Here’s the Story of Gay Rights and a Brady: Why the Definition of Religion Matters

“…we toss the word ‘Christian’ around and write it into our bylaws like it means the same thing to everyone… It doesn’t– and we know it. So why aren’t we talking about this issue?”

I posted this quote from the article Theological Don’t Ask, Don’t Tell written by Danny Spears last week.  Some time back I also posted an article of my own called What is a Christian and Who Gets to Decide?  Yesterday, in fact, I posted thoughts that came to me on reading a book review.  The reviewer felt as though the depiction in my novel Angel of a Christian church did not fully reflect the reality of the many different types of Christianity that exist.

Today as I was reading an article on the actress who played Cindy Brady in The Brady Bunch, it became clear to me why the answer to this question matters.

Susan Olsen decided to express her feelings on the marriage equality momentum this week via Facebook,  She posted an emotional tribute to Robert Reed, the actor who played her father on the series.

“Bob was a family man. Had he been allowed to form a relationship with another man, he would have been the best husband ever and might still be alive,” she wrote.

She went on to say that because she realized that the treatment of her important father figure by religion was wrong, she could never be religious.

“I could never worship, let alone LOVE, a God who would put my beloved father into the fires of Hell because he loved men. THAT is a God who deserves disdain. THAT is a God who must be ignored. THAT is a concept of God that must go away just as surely s humans have shed their prehensile tails.”

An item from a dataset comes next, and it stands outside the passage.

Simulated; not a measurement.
{"formula": "SrWO4", "space_group": "I4_1/a", "property": "the formation energy and the cohesive energy", "method": {"name": "the RPA on formation and cohesion, starting from the crystal as relaxed in r²SCAN", "program": "VASP 6.6.1", "as_run": ["VASP calculated the energy by the RPA, with exact exchange, on r²SCAN's orbitals, for the structure that r²SCAN relaxed, and moved no atom."], "by_quantity": ["formation energy, cohesive energy: RPA"], "in_general": "Exact exchange plus correlation in the random-phase approximation (RPA), on r²SCAN's orbitals, for the relaxed crystal, its elements and most free atoms, without vibrations. It takes metals and magnets. In our tests it missed 41 measured formation enthalpies by 0.05 eV per atom on average, and r²SCAN by 0.07. Twelve light insulators' cohesive energies were 0.1 to 0.4 eV per atom below the measurements in Goldzak et al. (2022). VASP gives the exchange and correlation energies. In a second check, our DFT code repeats them for the crystal and most elements, but no free atom. Our own scripts combine and extrapolate runs with several cutoffs, k-meshes, boxes and frozen cores.", "caveats": ["The error is judged from the changes with the k-mesh and from tests against a second program. The cohesive energy's error also has an allowance for the free atoms, which is largest, and partly a guess, for an open d shell. Both errors leave out the RPA's own error.", "The RPA's orbitals, r²SCAN's and not PBEsol's, were chosen here partly because they matched measured energies and volumes slightly better, in tests that may have included this crystal."]}, "notes": ["VASP calculated the energy by the RPA, with exact exchange, on r²SCAN's orbitals, for the structure that r²SCAN relaxed, and moved no atom.", "The error is judged from the changes with the k-mesh and from tests against a second program. The cohesive energy's error also has an allowance for the free atoms, which is largest, and partly a guess, for an open d shell. Both errors leave out the RPA's own error. The calculations went as far as 27 k-points for SrWO₄."], "structure": {"origin_choice": 2, "cell": {"a": 5.431, "c": 11.93}, "sites": [["Sr", "4a", 0, 0.25, 0.125], ["W", "4b", 0, 0.25, 0.625], ["O", "16f", 0.1411, 0.015, 0.7076]], "relaxed_in": "r²SCAN", "starting_structure": "a calculated one from the Materials Project"}, "values": {"formation_energy_by_the_RPA_in_eV_per_atom": -2.81, "cohesive_energy_by_the_RPA_in_eV_per_atom": 6.11}, "notes_on_the_results": {"notes": ["Formation energy by the RPA: −2.81 ± 0.03 eV per atom, from fcc Sr (space group Fm-3m), bcc W (space group Im-3m) and O₂ molecules, whose energies were found beforehand. Solid Sr and W are as r²SCAN+rVV10 relaxed them.", "r²SCAN itself gives a formation energy of −2.890 eV per atom.", "Cohesive energy by the RPA: 6.11 ± 0.05 eV per atom, from free atoms, without zero-point motion. For comparison, it gives 1.53 for fcc Sr, 8.43 for bcc W and 2.46 for O₂ molecules, in eV per atom.", "r²SCAN itself gives a cohesive energy of 6.41 eV per atom. On the same structure as the RPA, exact exchange alone gives 3.4 eV per atom. All of these leave out spin–orbit coupling, which lowers a free atom of W, whose shell is open. That alone would make a measured cohesive energy lower, by up to about 0.06 eV per atom."], "on_the_method": {"uncertainty_of_the_calculation": {"formation energy": "0.03 eV per atom", "cohesive energy": "0.05 eV per atom"}}}, "run_times": {"this_calculation": ["Choice of k-meshes: 1 s on 4 vCPUs (AMD EPYC).", "VASP, r²SCAN ground state, 4 runs (12 atoms): from 28 s (4 k-points) to 87 s (6×6×6 k-mesh) on 16 vCPUs (AMD EPYC), summing to 2.9 min.", "VASP, RPA@r²SCAN total energy with its ground state (12 atoms, 4 k-points, 540 eV cutoff, all bands, 360 eV response cutoff): 32 min on 32 vCPUs (AMD EPYC).", "VASP, RPA@r²SCAN total energy at reduced cutoffs with its ground state (12 atoms, 4 k-points, 400 eV cutoff, bands to 220 eV, 150 eV response cutoff): 1.7 min on 16 vCPUs (AMD EPYC).", "VASP, RPA@r²SCAN total energy at reduced cutoffs with its ground state, 2 runs (12 atoms, 400 eV cutoff, bands to 220 eV, 150 eV response cutoff): 5.5 min (16 k-points) and 13 min (3×3×3 k-mesh) on 32 vCPUs (AMD EPYC).", "Together these used 28 vCPU-hours."]}}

In this, I would agree as would many people who consider themselves to be “religious.”  It is frustrating that one form of Christianity has managed to become synonymous with the word “religion” in the minds of many people.  “Is religion good or bad” is a nonsense question.  (I have written on this subject before.  See for example “Is Religion Good for You?“)  No one practices a generic thing called “religion.”

What is more, a minority of Christians have come to create the picture of that religion for everyone.  Almost every book that I read on the Bible or Jesus scholarship spends a great deal of time arguing against the proposition that the Bible should be approached as the literal, inerrant word of God (God’s instruction manual, if you will) even though, as I have mentioned here before, a poll done by a Christian organization of Christians showed that only 30% of self-identified Christians approach the Bible in that way. Why is it that almost every discussion of Christianity addresses a minority view as though it is the default assumption?

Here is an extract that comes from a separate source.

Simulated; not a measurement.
{"formula": "Ti3Fe2Ga", "space_group": "P4/mmm", "property": "optical response and colour of a metal", "method": {"name": "r²SCAN", "program": "dft", "known_error": "In our tests on 21 metals, its reflectance near 633 nm missed the measured one by 4 percentage points in the median, but by 19 to 28 in copper, TiN and AuAl₂, and in an earlier test by 38 in VN."}, "notes": ["The spectrum is that of independent particles, without local fields or spin–orbit coupling. The free electrons' damping isn't calculated, but taken as 0.1 eV. The transitions between bands are smeared by 0.1 eV, and their lifetimes, which would smooth peaks and dips, are left out.", "A reflectance is a flat surface's at normal incidence, and the colour is that of its mirror reflection in daylight. They and ε are means over polarisations. The film is free-standing and has that mean ε, and the sunlight is AM1.5G. The sphere is far smaller than the wavelength, and a value for a range is a mean over photon energy. The dip is the lowest clear local minimum from 390 to 750 nm, and its place is only rough.", "These are the figures of the magnetic order that is given, and can change much with that order. The plasma energy and colour can be far off if the moments are false.", "The lowest plasmon is taken as the first energy at which ε₁ rises through zero with an ε₂ under 2, or under 5 if that zero is sharp. The strongest peak of energy loss can lie far higher. Over 8 eV ε₁ often grazes zero, so the plasmon can be many eV wide, and another zero could have counted. Its energy hasn't been tested against measurement.", "The remaining notes are on the crystal's structure and ground state.", "r²SCAN puts the magnetic metals Cr, Fe and Co too low in energy beside many of their compounds, so one that has been made can seem unstable, most of all where that element is among its competing phases.", "r²SCAN can give a metal moments that are too large, or that the real one lacks, and can choose the wrong order."], "caution": "The crystal's structure or ground state is in some doubt; see the notes after the results.", "structure": {"cell": {"a": 3.062, "c": 9.076}, "sites": [["Ti", "1a", 0, 0, 0], ["Ti", "2g", 0, 0, 0.3174], ["Fe", "2h", 0.5, 0.5, 0.1686], ["Ga", "1d", 0.5, 0.5, 0.5]], "relaxed_in": "r²SCAN", "starting_structure": "a calculated one from the Alexandria database"}, "values": {"unscreened_plasma_energy_of_free_electrons_eV": 3.07, "least_unscreened_plasma_energy_over_polarisations_eV": 1.37, "polarisation_of_plasmon_and_onset": "across c", "lowest_plasmon_eV": 15.57, "interband_onset_eV": null, "reflectance_percent": {"450 nm": 50, "550 nm": 52, "633 nm": 55, "650 nm": 55}, "permittivity_at_633_nm": {"ε1": 4.3, "ε2": 25}, "dip_in_reflectance": {"wavelength_nm": 420, "reflectance_percent": 49}, "interband_ε2": {"0.5 eV": 55, "0.75 eV": 43, "1 eV": 27, "1.25 eV": 27, "1.5 eV": 30, "2 eV": 24, "3 eV": 19, "5 eV": 9.6}, "colour_CIELAB": {"L*": 78, "a*": 2, "b*": 2, "C*": 3}, "sunlight_absorbed_by_an_opaque_piece_percent": 44, "daylight_through_a_10_nm_film_percent": 21, "width_of_hyperbolic_range_eV": 0.0, "absorption_of_a_small_sphere_in_water_um2_per_um3": {"400 to 700 nm": 11, "700 to 1350 nm": 4.2}, "mean_interband_ε2_from_800_to_2500_nm": 35}, "ground_state": {"method": "r²SCAN", "program": "dft", "energy_above_hull_meV_per_atom": 24, "magnetic_order": "antiferromagnetic", "kind_of_order_is_decided_in_this_method": false}, "notes_on_the_results": {"notes": ["The free electrons' plasma energy is 3.07 eV (3.6 across c and 1.4 along c). The plasmon is given for light polarised across c, where the crystal conducts best. That polarisation's ε₁ first rises through zero at 0.94 eV, but with an ε₂ of 30 that is too damped to count as a plasmon. The lowest zero that is sharp, or has little loss, is the plasmon at 15.57 eV.", "For light polarised across c, the ε₂ of the transitions between bands is already over 1 at 0.3 eV, the lowest energy that is looked at, so no onset is given. A clear window, in which it stays under 1 just above the plasmon, is looked for only where the plasmon lies under 5 eV.", "The absorption of a small sphere of it in water has no strong, clear peak between 0.5 and 5 eV, but rises to 55 μm² per μm³ by 5 eV. The sphere's plasmon needs ε₁ near −3.5 and a small ε₂.", "From 0.3 eV, the lowest energy that is looked at, to 0.90 eV, ε₁ is negative for one polarisation and positive for another, and that is the widest of several such stretches. But to count as hyperbolic it has to be larger in size than ε₂ in both, and no such range is 0.05 eV wide. Within that stretch it comes nearest at 0.34 eV, where ε is −61 + 85i across c and 43 + 66i along c.", "The remaining notes are on the crystal's structure and ground state.", "The magnetic order is undecided, since the lowest states are too close to rank with confidence."]}, "run_times": {"this_property": ["r²SCAN single point with independent-particle optics (12 atoms, 512 k-points, 128-point k-mesh for the optics, 187 bands, k·p interpolation between the k-points, spin-polarised): 85 s on 16 vCPUs (AMD EPYC)."]}}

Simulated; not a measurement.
{"formula": "CaB2O4", "space_group": "Pccn", "property": "dielectric response", "method": {"name": "r²SCAN perturbation theory, at 0 K", "program": "dft", "known_error": "In our tests against measurements, in r²SCAN, electronic permittivities of main-group and closed-shell compounds were typically 4% too high (65 crystals), and static ones under 20 were 4% off (85, mostly measured at room temperature)."}, "notes": ["The indices and the reflectance, at normal incidence, hold well below the gap and above the vibrations, and the polarisability is by Clausius and Mossotti's relation. A single permittivity is a mean over directions, and the single index and the reflectance follow from the mean electronic permittivity. The principal indices are listed lowest first, and the birefringence is their spread.", "Tensors have x along a and y in the plane of a and b, and a Born tensor is that of the atom at its site's listed position, with a row for each direction of the field. An element's sites are numbered in the structure's order.", "The listed frequencies are harmonic, at Γ and transverse, with each degenerate set given once. Stability away from Γ wasn't calculated.", "The remaining notes are on the crystal's structure and ground state.", "The gap in r²SCAN is typically 20 to 30% too narrow, by our tests."], "values": {"static_permittivity": 7.17, "electronic_permittivity": 2.76, "ionic_permittivity": 4.41, "refractive_index": 1.66, "principal_refractive_indices": [1.611, 1.676, 1.696], "birefringence": 0.084, "reflectance_below_the_gap": 0.062, "electronic_polarisability_Å3_per_formula_unit": 6.39, "static_permittivity_tensor": [[6.29, 0, 0], [0, 6.17, 0], [0, 0, 9.04]], "electronic_permittivity_tensor": [[2.81, 0, 0], [0, 2.6, 0], [0, 0, 2.87]], "born_charges_e": [{"site": "Ca", "mean": 2.41, "tensor": [[2.43, -0.04, -0.02], [-0.05, 2.37, 0.01], [-0.01, 0, 2.43]]}, {"site": "B1", "mean": 2.03, "tensor": [[2.28, -0.95, -0.03], [-0.98, 1.31, -0.03], [-0.02, -0.06, 2.51]]}, {"site": "B2", "mean": 2.47, "tensor": [[2.66, 0.03, 0.15], [-0.02, 2.02, -0.01], [0.41, 0, 2.74]]}, {"site": "O1", "mean": -1.66, "tensor": [[-1.98, 0.73, -0.29], [0.64, -1.15, 0.23], [-0.33, 0.29, -1.85]]}, {"site": "O2", "mean": -1.83, "tensor": [[-2.15, -0.48, 0], [-0.49, -1.75, 0.01], [-0.01, 0, -1.58]]}, {"site": "O3", "mean": -1.66, "tensor": [[-2.0, 0.75, 0.34], [0.64, -1.17, -0.21], [0.38, -0.25, -1.81]]}, {"site": "O4", "mean": -1.76, "tensor": [[-1.23, 0.1, 0.06], [0.09, -1.63, -0.02], [0.06, -0.02, -2.43]]}], "infrared_active_frequencies_cm-1": [74, 117, 139, 141, 143, 194, 202, 211, 233, 239, 239, 269, 270, 277, 281, 301, 305, 316, 324, 334, 338, 411, 414, 434, 441, 451, 496, 522, 524, 554, 570, 581, 605, 609, 644, 697, 698, 721, 741, 777, 777, 790, 790, 805, 863, 895, 932, 933, 980, 1001, 1032, 1108, 1138, 1185, 1329, 1334, 1350, 1372, 1384, 1454], "permittivity_that_each_adds": [0.0, 0.5, 0.0, 0.0, 0.01, 0.01, 0.0, 0.62, 0.93, 0.0, 0.0, 0.04, 0.01, 0.02, 0.16, 0.41, 0.01, 0.0, 0.23, 0.14, 0.01, 0.02, 0.0, 0.0, 0.06, 0.0, 0.01, 0.0, 0.0, 0.0, 0.0, 0.0, 0.02, 0.0, 0.0, 0.07, 0.02, 0.0, 0.01, 0.0, 0.39, 0.03, 0.0, 0.02, 0.09, 0.05, 0.02, 0.01, 0.04, 0.0, 0.04, 0.08, 0.07, 0.0, 0.12, 0.0, 0.1, 0.0, 0.04, 0.0], "other_optical_frequencies_cm-1": [74, 80, 84, 92, 106, 115, 125, 125, 128, 136, 148, 153, 171, 178, 185, 197, 200, 224, 225, 226, 230, 236, 244, 258, 260, 261, 279, 281, 282, 283, 290, 293, 300, 302, 305, 311, 317, 327, 335, 347, 417, 418, 434, 451, 451, 454, 455, 499, 506, 508, 527, 530, 554, 555, 556, 571, 576, 603, 608, 642, 644, 646, 691, 693, 699, 713, 713, 742, 743, 745, 777, 777, 791, 791, 806, 807, 808, 858, 868, 868, 898, 904, 905, 929, 931, 978, 979, 1024, 1035, 1042, 1095, 1100, 1103, 1106, 1124, 1329, 1334, 1349, 1354, 1356, 1372, 1380, 1380, 1401, 1421], "highest_polar_longitudinal_frequency_cm-1": 1454}, "structure": {"cell": {"a": 8.362, "b": 13.824, "c": 5.008}, "sites": [["Ca", "8e", 0.1159, 0.1435, 0.1217], ["B", "8e", 0.0363, 0.6375, 0.8739], ["B", "8e", 0.2455, 0.5502, 0.1282], ["O", "8e", 0.1005, 0.6093, 0.1127], ["O", "8e", 0.1054, 0.1861, 0.6298], ["O", "8e", 0.1111, 0.6134, 0.6404], ["O", "8e", 0.2416, 0.0091, 0.878]], "relaxed_in": "r²SCAN", "starting_structure": "a measured one from the Crystallography Open Database"}, "ground_state": {"method": "r²SCAN", "program": "dft", "energy_above_hull_meV_per_atom": 0, "magnetic_order": "none"}, "notes_on_the_results": {"notes": ["Of the 4.41 that the ions add to the mean permittivity, 0.93 comes from the vibration at 233 cm⁻¹ (kinetic energy 60% Ca and 34% O), 0.62 from that at 211 cm⁻¹ (57% Ca and 36% O) and 0.50 from that at 117 cm⁻¹ (91% O). The polar vibrations' mean frequency, weighted by what each adds and taken over inverse squares, is 233 cm⁻¹.", "The lowest optical vibration's kinetic energy is 51% O, 31% Ca and 18% B, and the highest one's 69% B and 31% O.", "The structure's symmetry forbids piezoelectricity."]}, "run_times": {"this_property": ["r²SCAN DFPT Γ-point phonons, permittivity and Born charges with their ground state (56 atoms, 24 k-points): 37 min on 16 vCPUs (AMD EPYC)."]}}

Drama sells, and it serves the purpose of entertainment driven news media to show religion and the gay community as polar opposites, to juxtapose a guy in drag at the Pride parade with a spokesperson for the most conservative Christian group.

Religious people should object whenever such spokespeople claim to speak for “Christians.”

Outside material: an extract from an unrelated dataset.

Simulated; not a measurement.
{"formula": "PdAu2In6", "space_group": "Immm", "property": "relaxed structure and formation energy", "method": {"name": "r²SCAN", "program": "our DFT code", "known_error": "On alloys and other crystals with few anions or none in our tests, it missed measured formation enthalpies by 0.05 eV per atom and volumes by 1.5% on average. Its competing phases and elements may have used any of our builds. Put on one zero, their energies agreed within 0.13 meV per atom in nine of ten, but about one magnetic run in fifty ended in another state."}, "notes": ["A learned potential took the relaxation's first steps, and DFT finished it. No distortion of lower symmetry was looked for, except any that an order of spins or orbitals brings, so the crystal may be unstable against one.", "The values with spin–orbit coupling rest on a further run, with no atom moved. All the others leave it out. In our tests on six compounds, our DFT code and VASP differed by 0.01 eV per atom on average in the coupling's effect on the formation energy.", "The hull is built from a list of measured and predicted phases of these elements, in the same method. Most of those were relaxed by a learned potential and then loosely by DFT, which in a few left the potential's cell as it was.", "In our tests the cohesive energies of 22 transition metals missed by 0.4 eV per atom on average, and a compound carries its elements' errors in proportion.", "The states at the Fermi level are averaged over about 0.1 eV.", "A label such as In1 counts that element's sites, in the structure's order.", "The formation energy is relative to fcc Pd (ferromagnetic in r²SCAN, unlike the real metal; the moments lower that metal by about 10 meV per Pd atom), fcc Au and tetragonal In.", "Our list of phases has no other structure of this formula, so none was compared."], "values": {"formation_energy_eV_per_atom": -0.376, "energy_above_hull_meV_per_atom": 0, "cohesive_energy_eV_per_atom": 3.19, "band_gap_eV": 0.0, "states_at_fermi_level_per_eV_per_atom": 0.31, "unenhanced_sommerfeld_coefficient_mJ_per_K2_per_mol_of_atoms": 0.72, "density_g_per_cm3": 9.57, "volume_Å3_per_atom": 22.93, "magnetic_order": "none", "formation_energy_with_spin_orbit_eV_per_atom": -0.389, "band_gap_with_spin_orbit_eV": 0.0, "states_at_fermi_level_with_spin_orbit_per_eV_per_atom": 0.31, "dimensions_of_bonding": 3, "is_polar": false, "nearest_neighbours_Å": {"Pd–In": 2.76, "Au–In": 2.83}, "neighbours": {"Pd": "8 In (4 at 2.76 and 4 at 2.78 Å) [cube]", "Au": "8 In (4 at 2.83, 2 at 2.84 and 2 at 2.85 Å) [cube]", "In1": "2 Pd at 2.78 Å, 2 Au at 2.85 Å and 6 In (1 at 3.14, 4 at 3.21 and 1 at 3.37 Å)", "In2": "1 Pd at 2.76 Å, 3 Au (2 at 2.83 and 1 at 2.84 Å) and 6 In at 3.20 to 3.32 Å"}, "lowest_mixture_of_other_formulas": [{"formula": "PdAuIn4", "space_group": "P4/mmm", "share_of_atoms": 0.667, "formation_energy_eV_per_atom": -0.402, "structure_is_from": "Alexandria"}, {"formula": "AuIn2", "space_group": "Fm-3m", "share_of_atoms": 0.333, "formation_energy_eV_per_atom": -0.312, "structure_is_from": "the Materials Project"}], "energy_above_that_mixture_meV_per_atom": -4}, "structure": {"cell": {"a": 4.595, "b": 6.514, "c": 13.787}, "sites": [["Pd", "2a", 0, 0, 0], ["Au", "4i", 0, 0, 0.3333], ["In", "4h", 0, 0.2589, 0.5], ["In", "8l", 0, 0.2458, 0.1629]], "relaxed_in": "r²SCAN", "before_relaxation": {"source": "a guess, made by putting other elements into another crystal's structure, and relaxing or resizing it with learned potentials", "space_group": "Immm", "cell": {"a": 4.608, "b": 6.54, "c": 13.808}, "sites": [["Pd", "2a", 0, 0, 0], ["Au", "4i", 0, 0, 0.3323], ["In", "4h", 0, 0.2582, 0.5], ["In", "8l", 0, 0.2462, 0.1625]]}}, "notes_on_the_results": {"notes": ["The relaxed crystal is itself among the listed phases, one built by analogy with a form of PdAu₂Al₆.", "No lower state came from starting with parallel spins."]}, "run_times": {"relaxation_and_ground_state": ["The learned potential PET-MAD, first guess at the structure, which DFT may not use (9 atoms): 10 s on 4 vCPUs (Intel Xeon).", "Our DFT code, r²SCAN single point, 5 runs (9 atoms): from 10 s (160 k-points, light settings) to 25 s (480 k-points) on 4 vCPUs (AMD EPYC), summing to 79 s.", "Our DFT code, r²SCAN relaxation, 2 runs (9 atoms): 9 s (192 k-points, 5 steps) and 9 s (480 k-points, 4 steps) on 16 vCPUs (AMD EPYC).", "Our DFT code, r²SCAN single point with band energies (9 atoms, 240 k-points, bands at 175 k-points): 12 s on 16 vCPUs (AMD EPYC).", "Our DFT code, r²SCAN single point with density of states (9 atoms, 135 k-points, 1,080-point k-mesh for the density of states): 8 s on 16 vCPUs (AMD EPYC).", "Our DFT code, r²SCAN+SOC single point with density of states (9 atoms, 135 k-points, 1,080-point k-mesh for the density of states): 32 s on 16 vCPUs (AMD EPYC).", "Together these used 25 vCPU-minutes."]}}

It probably doesn’t matter in the greater scheme of things if “Cindy Brady” has shunned religion.

But I do think that there is value in people coming together in community to celebrate their sense of being a “family,” and at least in theory, to put the needs of the group above their own.  There is value in sharing a sense of wonder at this marvelous thing called life, to talk about transcendence and mystery with other people instead of contemplating it alone.

Susan Olsen, I was moved by your love for Robert Reed, and by your heartfelt tribute to him.  A lot of religious people will be too.

4 comments

  1. Right, not all religious people are Christians and not all Christians are Fundamentalist Christians and the word “religious” has been taken here in political debates to be generally synonymous with Christian fundamentalism.